Africa's electric two and three-wheeler market with opportunities for venture capitalists and financial institutions
June 12, 2024

Africa's electric two and three-wheeler (E2&3W) market is witnessing remarkable growth, creating substantial opportunities for venture capitalists and financial institutions. According to the Cleantech Group, the market's expansion is driven by increasing demand for more than half of all motorcycle sales and presents both significant opportunities and challenges.

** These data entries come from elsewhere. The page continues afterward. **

Formula, Symmetry, Case, Theory, Remark, Result
Rb4KNaSb2, P-6m2, "Sn substituting for Sb (next to 3 K and 8 Rb), 1 in 8", WC, "doubtful: the moment doesn't fit the electron count, so bands are partly filled on this k-mesh", total spin moment m_s of the cell 1.25 Bohr magnetons; maximum local spin moment 0.663 Bohr magnetons
cubic LaMn7O12, -, "substitutional tin impurity at the manganese site (4-fold site), sublattice concentration 1/14", HSE03, -, total spin moment m_s of the cell 53 Bohr magnetons; maximum local spin moment 3.751 Bohr magnetons
monoclinic CaAl2O4 (monocalcium aluminate), "P21/m, monoclinic", "substitutional mercury impurity at the aluminum site (site 2 of 2), sublattice concentration 1/16", r2SCAN+rVV10, -, total spin moment m_s of the cell 1 Bohr magnetons; maximum local spin moment 0.261 Bohr magnetons
orthorhombic La2ScTaO7, "Imma, orthorhombic", "substitutional cadmium impurity at the scandium site, sublattice concentration 1/4", r2SCAN, -, total spin moment m_s of the cell 1 Bohr magnetons; maximum local spin moment 0.276 Bohr magnetons
CrPO5, -, "Si substituting for P in a sheet, 1 in 4", PBEsol, -, total spin moment m_s of the cell 3 Bohr magnetons; maximum local spin moment 0.604 Bohr magnetons
monoclinic CaWO4 (calcium tungstate), "C2/c, monoclinic", "substitutional zirconium impurity at the calcium site, sublattice concentration 1/4", r2SCAN, "doubtful: the moment doesn't fit the electron count, so bands are partly filled on this k-mesh", total spin moment m_s of the cell 1.259 Bohr magnetons; maximum local spin moment 0.469 Bohr magnetons
NiRhF6, R-3, "neutral F vacancy, 32-atom cell", r2SCAN+rVV10, -, total spin moment m_s of the cell 11 Bohr magnetons; maximum local spin moment 1.820 Bohr magnetons
trigonal Y5ErO9, "P31m, trigonal", intermediate pair, MS-PBEl, -, total spin moment m_s of the cell 6 Bohr magnetons; maximum local spin moment 2.892 Bohr magnetons
triclinic Na2CaP2O7 (sodium calcium pyrophosphate), "P-1, triclinic", "neutral vacancy on the sodium sublattice (6-fold site), 48-atom host supercell", PBEsol, -, total spin moment m_s of the cell 1 Bohr magnetons; maximum local spin moment 0.093 Bohr magnetons
monoclinic Cs3IrF6, "C2/m, monoclinic", "neutral fluorine self-interstitial, 30-atom host supercell", r2SCAN, -, total spin moment m_s of the cell 1 Bohr magnetons
monoclinic Ba2WO3F4, "Cc, monoclinic", "substitutional arsenic impurity at the oxygen site (site 3 of 3), sublattice concentration 1/12", r2SCAN+D3(BJ), -, total spin moment m_s of the cell 1 Bohr magnetons; maximum local spin moment 0.441 Bohr magnetons
rhombohedral Ga7P6Sb, "R3m, rhombohedral", "neutral gallium antisite on the phosphorus site (site 2 of 6), 42-atom host supercell", r2SCAN, "doubtful: the moment doesn't fit the electron count, so bands are partly filled on this k-mesh", total spin moment m_s of the cell 0.750 Bohr magnetons; maximum local spin moment 0.072 Bohr magnetons
trigonal SbS, "P-3m1, trigonal", "neutral sulfur antisite on the antimony site (site 3 of 3), 36-atom host supercell", HSE06, doubtful, total spin moment m_s of the cell 0.008 Bohr magnetons; maximum local spin moment 0.001 Bohr magnetons
TiVO3, R-3, "Sn substituting for Ti, 1 in 8", r2SCAN, -, total spin moment m_s of the cell 0.000 Bohr magnetons; maximum local spin moment 2.083 Bohr magnetons
La3LuO6, Pm, "N substituting for O (site 1 of 6), 1 in 18", r2SCAN, -, total spin moment m_s of the cell 1 Bohr magnetons; maximum local spin moment 0.716 Bohr magnetons
monoclinic Li2CoCrO4, "P2/m, monoclinic", "substitutional iron impurity at the cobalt site, sublattice concentration 1/8", r2SCAN, -, total spin moment m_s of the cell 27 Bohr magnetons; maximum local spin moment 3.930 Bohr magnetons
monoclinic Ba2In2O5 (barium indate), "C2/m, monoclinic", "substitutional potassium impurity at the barium site, dopant: K, 25%", PBEsol+SOC, -, total spin moment m_s of the cell 0.999 Bohr magnetons; maximum local spin moment 0.422 Bohr magnetons; maximum absolute local orbital moment 0.001 Bohr magnetons
willemite-II silicon nitride, "I-43d, cubic", "neutral vacancy on the nitrogen sublattice, 28-atom host supercell", r2SCAN+D3(BJ), -, total spin moment m_s of the cell 1 Bohr magnetons; maximum local spin moment 0.111 Bohr magnetons
trigonal InGa2N2As, "P3m1, trigonal", "neutral vacancy on the gallium sublattice (next to 4 N), 48-atom host supercell", r2SCAN, doubtful, total spin moment m_s of the cell 1 Bohr magnetons
monoclinic Rb2TeN2, "C2/c, monoclinic", "substitutional silicon impurity at the nitrogen site, sublattice concentration 1/12", LDA, -, total spin moment m_s of the cell 1 Bohr magnetons; maximum local spin moment 0.254 Bohr magnetons
orthorhombic MgCd3Sn2O8, "Imm2, orthorhombic", "substitutional indium impurity at the tin site, sublattice concentration 1/4", r2SCAN+D3(BJ)-ATM, -, total spin moment m_s of the cell 1 Bohr magnetons; maximum local spin moment 0.179 Bohr magnetons
Zn3Mo2O9, P21/m, "Ag substituting for Zn (site 3 of 3), 1 in 6", rVV10, -, total spin moment m_s of the cell 1.001 Bohr magnetons; maximum local spin moment 0.449 Bohr magnetons
trigonal Mg3MnN3, "P3, trigonal", "neutral vacancy on the manganese sublattice, 42-atom host supercell", r2SCAN, "doubtful: the moment doesn't fit the electron count, so bands are partly filled on this k-mesh", total spin moment m_s of the cell 0.665 Bohr magnetons; maximum local spin moment 1.920 Bohr magnetons
YFBr2, -, "substitutional tellurium impurity at the bromine site in a sheet, sublattice concentration 1/18", GAM, -, total spin moment m_s of the cell 1 Bohr magnetons; maximum local spin moment 0.433 Bohr magnetons
monoclinic InGa3As2Sb2, "C2, monoclinic", "substitutional titanium impurity at the indium site, sublattice concentration 1/4", r2SCAN, -, total spin moment m_s of the cell 1 Bohr magnetons; maximum local spin moment 0.870 Bohr magnetons
monoclinic Pb2SeO4F2, "C2/c, monoclinic", "substitutional phosphorus impurity at the oxygen site (site 1 of 2), sublattice concentration 1/16", r2SCAN+rVV10, -, total spin moment m_s of the cell 1 Bohr magnetons; maximum local spin moment 0.452 Bohr magnetons
tetragonal Sr2SnO4 (strontium orthostannate), "P42/ncm, tetragonal", "substitutional copper impurity at the tin site, sublattice concentration 1/4", HSE06, -, total spin moment m_s of the cell 1 Bohr magnetons; maximum local spin moment 0.588 Bohr magnetons
trigonal Hf2SnSSe5, "P3m1, trigonal", "neutral vacancy on the selenium sublattice (site 2 of 5), 36-atom host supercell", LDA, "doubtful: the moment doesn't fit the electron count, so bands are partly filled on this k-mesh", total spin moment m_s of the cell 1.147 Bohr magnetons; maximum local spin moment 0.287 Bohr magnetons
monoclinic Al2Ge2O7, "P21/m, monoclinic", "substitutional indium impurity at the germanium site (site 1 of 2), sublattice concentration 1/8", LDA, -, total spin moment m_s of the cell 1 Bohr magnetons; maximum local spin moment 0.274 Bohr magnetons
monoclinic MgZn3Sn2O8, "C2/m, monoclinic", "substitutional nitrogen impurity at the oxygen site (next to 1 Mg, 2 Sn and 1 Zn), sublattice concentration 1/16", PBEsol+D3, -, total spin moment m_s of the cell 0.995 Bohr magnetons; maximum local spin moment 0.709 Bohr magnetons
hexagonal La3AgSnSe7, "P63, hexagonal", "substitutional arsenic impurity at the selenium site (site 2 of 3), sublattice concentration 1/14", r2SCAN, doubtful, total spin moment m_s of the cell 0.333 Bohr magnetons; maximum local spin moment 0.101 Bohr magnetons
tetragonal MoOBr4, "I4, tetragonal", "neutral vacancy on the bromine sublattice, 30-atom host supercell", r2SCAN, -, total spin moment m_s of the cell 1 Bohr magnetons; maximum local spin moment 0.252 Bohr magnetons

The motorcycle landscape in Sub-Saharan Africa has transformed dramatically, with the number of motorcycles skyrocketing from fewer than 5 million in 2010 to over 27 million in 2022. While electric models currently make up only a small fraction, their market share is projected to reach 50% of all motorcycle sales by 2040. This surge is primarily fueled by the lower operational and fueling costs for commercial fleets and individual riders.

Commercial usage dominates the motorcycle market in Africa, with up to 90% of motorcycles serving as taxis, delivery vehicles, and more. The balance between individual ownership (B2C) and fleet ownership (B2B) varies by country, reflecting diverse local needs. Two primary business models for charging these vehicles have emerged: outright vehicle sales or leases, and vehicle sales or leases excluding the battery, paired with battery-swapping services.

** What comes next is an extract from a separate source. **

Si3Ge (space group C2/m) was studied in hybrid DFT (HSE06), where its mean atomic volume equals 20.7 Å3/atom. CuAg (space group Pmmn) was studied in DFT-PBEsol, where its mean atomic volume equals 14.2 Å3/atom. Within vdW-DF3-opt1, Zr2Rh6B (space group Fm-3m) is found to have a mean atomic volume of 14.2 Å3/atom. Within PET-OMat-S (machine-learned potential), ZnCd5Se6 (space group C2) is found to have an enthalpy of formation of -0.52 eV per atom. nickel trifluoride (space group Pm-3m) (using the TiF3 cell parameters) was studied in MS1, where its Fermi velocity averaged over the Fermi surface equals 4.939 10⁵ m/s and its spin polarization near the Fermi level equals 93.79 %. AgYAl (space group P63/mmc) (on the lattice of MgYAl) was studied in DFT-PBEsol, where its D(E) averaged from about 0.2 eV below to about 0.2 eV above E_F equals 0.665 states/eV per atom. Within DFT-PBEsol, NbAgCo3Ni (space group R3m) (biaxial ε_∥ = -0.75%, (0001) plane) (remark: without LO-TO splitting) is found to have a maximum zone-center phonon frequency (no LO-TO splitting) of 403 1/cm. Within DFT (r2SCAN), Zr2CoNi (space group P2_1/m) is found to have a lowest Γ-point phonon frequency excluding acoustic modes (imaginary reported as negative) of 91.42 1/cm. Sr3CaO4 (space group P-43m) was studied in MACE-MPA-0 (machine-learned potential), where its polycrystalline transverse sound velocity equals 2.268 km/s and its elastic-constant Debye temperature T_D equals 273.3 K. Within DFT (r2SCAN), orthorhombic perovskite BTO is found to have a mean atomic volume of 13.0 Å3/atom. In the lab, it shows a volume of 12.85 Å³/atom (diffraction). V3PdCu (space group I4mm) was studied in DFT-PBEsol, where its enthalpy of formation equals -0.12 eV per atom. Within hybrid DFT (HSE06), GeSe2 (space group I4/mcm) (remark: without LO-TO splitting) is found to have a maximum zone-center phonon frequency (no LO-TO splitting) of 276 1/cm. Ga3BNSb3 (space group Amm2) was studied in DFT (r2SCAN), where its elastic-constant Debye temperature T_D equals 325.1 K. Within DFT (r2SCAN), Ti2ZrVGe2 (space group P-4m2) is found to have an enthalpy of formation of -0.52 eV per atom. Ag5Y (space group P4/mmm) was studied in BEEF-vdW (remark: without LO-TO splitting), where its maximum zone-center phonon frequency (no LO-TO splitting) equals 143 1/cm. AuAg (space group R-3m) was studied in PET-OMAD-S (machine-learned potential), where its compression modulus equals 138 GPa. Mg4ZnCdO6 (space group C2/m) was studied in hybrid DFT (HSE06), where its theoretical band gap equals 3.90 eV. Within WC, CdHg3S4 (space group P-43m) (using the MgHg3S4 cell parameters) is found to have a theoretical band gap of 0.00 eV. Within optB86b-vdW, NaRhTe2 (space group P-3m1) is found to have a theoretical band gap of 0.17 eV. InMoO4F (space group C2/m) (under 6 GPa) was studied in DFT (LDA), where its mean atomic volume equals 13.3 Å3/atom. ZrGe3Si2N8 (space group R-3m) was studied in MS0, where its theoretical band gap equals 1.78 eV. Within DFT (r2SCAN), Ga5P4Bi (space group R3m) is found to have a lowest Γ-point phonon frequency excluding acoustic modes (imaginary reported as negative) of 31.39 1/cm. Within TASK, KNaIn2I2Br2 (space group P2/m) is found to have a m_e* of 0.81 m₀. AlB2N3 (space group P6_3mc) (under 12 GPa) was studied in PET-OMAD-S (machine-learned potential), where its mean atomic volume equals 7.1 Å3/atom.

This rapid growth in the E2&3W sector is not only boosting direct economic opportunities but also generating indirect employment. The commercial use of these electric vehicles has become a major employment source in several African countries, where as many as 60% of riders are under 35 years old. This trend is helping to address the youth unemployment crisis faced by many African nations. Furthermore, the E2&3W market is creating auxiliary jobs in areas such as vehicle maintenance, financing, sales, and charging infrastructure.

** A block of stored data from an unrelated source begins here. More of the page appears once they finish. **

First-principles data

formula & symmetry & case & method & remark & highest-frequency Γ mode without LO–TO splitting [cm^-1] & experimental value \\
\hline
SnNiNb & F-43m, no. 216 & under 4.5 GPa pressure & HSE12s & without LO-TO splitting & 237 & - \\
ordered Cd0.4Hg0.4Zn0.2Se & Cm, no. 8 & +1.5% biaxial strain in (001), no Poisson relaxation & PET-OMAD-S (machine-learned potential) & without LO-TO splitting & 197 & - \\
LaCl2Br & R-3m, no. 166 & - & rVV10 & without LO-TO splitting & 257 & - \\
RbScO2 & P63/mmc & at 3 GPa & DFT-r2SCAN & without LO-TO splitting & 614 & - \\
SnMgSe3 & R-3, no. 148 & - & PET-OMat-S (machine-learned potential) & without LO-TO splitting & 233 & - \\
TiMo4 & R-3m & - & EAM (force field) & without LO-TO splitting & 296 & - \\
Au3Cr & Pm-3m, no. 221 & - & DFT-PBEsol & without LO-TO splitting & 185 & - \\
B20 AlPt & P2_13, no. 198 & strained +0.75% in shear between [110] and [001] & DFT-r2SCAN & without LO-TO splitting & 342 & - \\
SnCuPdSc & F-43m, no. 216 & - & DFT (LDA) & without LO-TO splitting & 228 & - \\
Mn2SrSb2 & P-3m1, no. 164 & +2% biaxial strain in (0001), no Poisson relaxation & DFT-PBEsol & not the ground state; without LO-TO splitting & 226 & - \\
stannite Cu2ZnGeS4 & I-42m & - & HISS & without LO-TO splitting & 407 & - \\
Rb2Li2ThO4 & C2/m & +2.25% biaxial strain in the (010) plane & r2SCAN+D3(BJ)-ATM & without LO-TO splitting & 561 & - \\
Hg6MgTe7 & R3m, no. 160 & under uniaxial strain of +0.8% in the [0001] direction & DFT-PBEsol & without LO-TO splitting & 251 & - \\
HgCu2SiSeS2Te & Cm, no. 8 & under uniaxial strain of -0.5% in the [100] direction & DFT-PBEsol & without LO-TO splitting & 444 & - \\
tantalum disulfide & P-3m1, no. 164 & keeping the TaSe2 lattice & vdW-DF-cx & without LO-TO splitting & 351 & unstrained TaS2 (2H, P63/mmc): highest zone-centre phonon 400 cm⁻¹ (Raman spectroscopy) \\
cobalt monosilicide & Pnma, no. 62 & (001) biaxial strain, ε = +2.4% & DFT-PBEsol & without LO-TO splitting & 424 & unstrained CoSi (B20 cubic, P213): highest zone-centre phonon 423.4 cm⁻¹ (single crystal, 40 K, inelastic neutron scattering) \\
SnIn2CdO6 & R3, no. 146 & under uniaxial strain of +1.5% in the [1-100] direction & DFT-r2SCAN & without LO-TO splitting & 617 & - \\
Ga4AlP2As3 & R3m & - & PET-OMat-S (machine-learned potential) & without LO-TO splitting & 399 & - \\
Zn4As2IBr & I-4 & -1.6% biaxial strain in the (100) plane & DFT-r2SCAN & without LO-TO splitting & 299 & - \\
ordered Cd0.6Zn0.4S0.2Te0.8 & Cm, no. 8 & (010) biaxial strain, ε = -2.4% & DFT-HSE06 & without LO-TO splitting & 296 & - \\
Sn2Sb2Te5 & P-3m1, no. 164 & - & DFT (LDA) & without LO-TO splitting & 161 & - \\
GaAlSrGe2 & I-4m2, no. 119 & - & DFT-HSE06 & without LO-TO splitting & 284 & - \\
CsSnFBr2 & P21/m & at 6 GPa & DFT-HSE06 & without LO-TO splitting & 455 & - \\
K2CaSn2S4 & C2/m & - & DFT-r2SCAN & without LO-TO splitting & 316 & - \\
pirquitasite (silver zinc tin sulfide) & I-4, no. 82 & - & DFT-r2SCAN & without LO-TO splitting & 340 & - \\
AlGa6AsSb6 & Imm2, no. 44 & under uniaxial strain of -0.5% in the [100] direction & DFT-r2SCAN & without LO-TO splitting & 327 & - \\
Pb3Si2 & R-3m & - & PET-OMat-S (machine-learned potential) & without LO-TO splitting & 405 & - \\
Ir4Bi4TeSe3 & R3 & - & PET-OMAD-S (machine-learned potential) & without LO-TO splitting & 214 & - \\
MgBeCd4Se2Te4 & C2 & +2% uniaxial strain along [010] & DFT-PBEsol & without LO-TO splitting & 421 & - \\
LuSBr & Pmmn & - & rVV10 & without LO-TO splitting & 314 & - \\
Hf2GaSb3 & P-4m2 & at 3 GPa & DFT-HSE06 & without LO-TO splitting & 210 & - \\
NbCoNiSi2 & I-4m2 & - & DFT-r2SCAN & without LO-TO splitting & 551 & - \\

"Africa's electric two and three-wheeler market presents a tremendous opportunity for venture investment and sustainable economic growth," said Noah Ross, Senior Consultant at Cleantech Group. "The most significant innovation is battery swapping, which addresses barriers around price and electricity access. Other key innovations include vehicle design and ownership models tailored to the African context."

Demand-Side Drivers: The appeal of E2&3W vehicles is enhanced by their total cost of ownership approaching parity with traditional internal combustion engine (ICE) motorcycles, increased profitability for riders and fleets, and the growing demand for products suited to local conditions.

Demand-Side Barriers: Challenges remain, including the high upfront cost of electric vehicles, lack of buyer incentives, range anxiety, and limited charging infrastructure.

Supply-Side Drivers: Tax reductions for locally assembled EVs, lower energy tariffs for electric mobility, and the massive potential customer base of 30 million motorcycle taxi and delivery riders in Africa are significant growth drivers.

Supply-Side Challenges: However, the market faces hurdles such as insufficient financing, especially from equity investors, skill gaps in EV operations and maintenance, and policy bans on two-wheel taxis in certain countries.

Africa's E2&3W market is at a pivotal moment, offering vast opportunities for investors and entrepreneurs ready to navigate its unique challenges. As the market matures, innovations like battery swapping and locally adapted vehicle designs will play crucial roles in overcoming barriers and driving sustainable growth. This dynamic sector not only promises financial returns but also contributes to solving critical employment and environmental issues across the continent.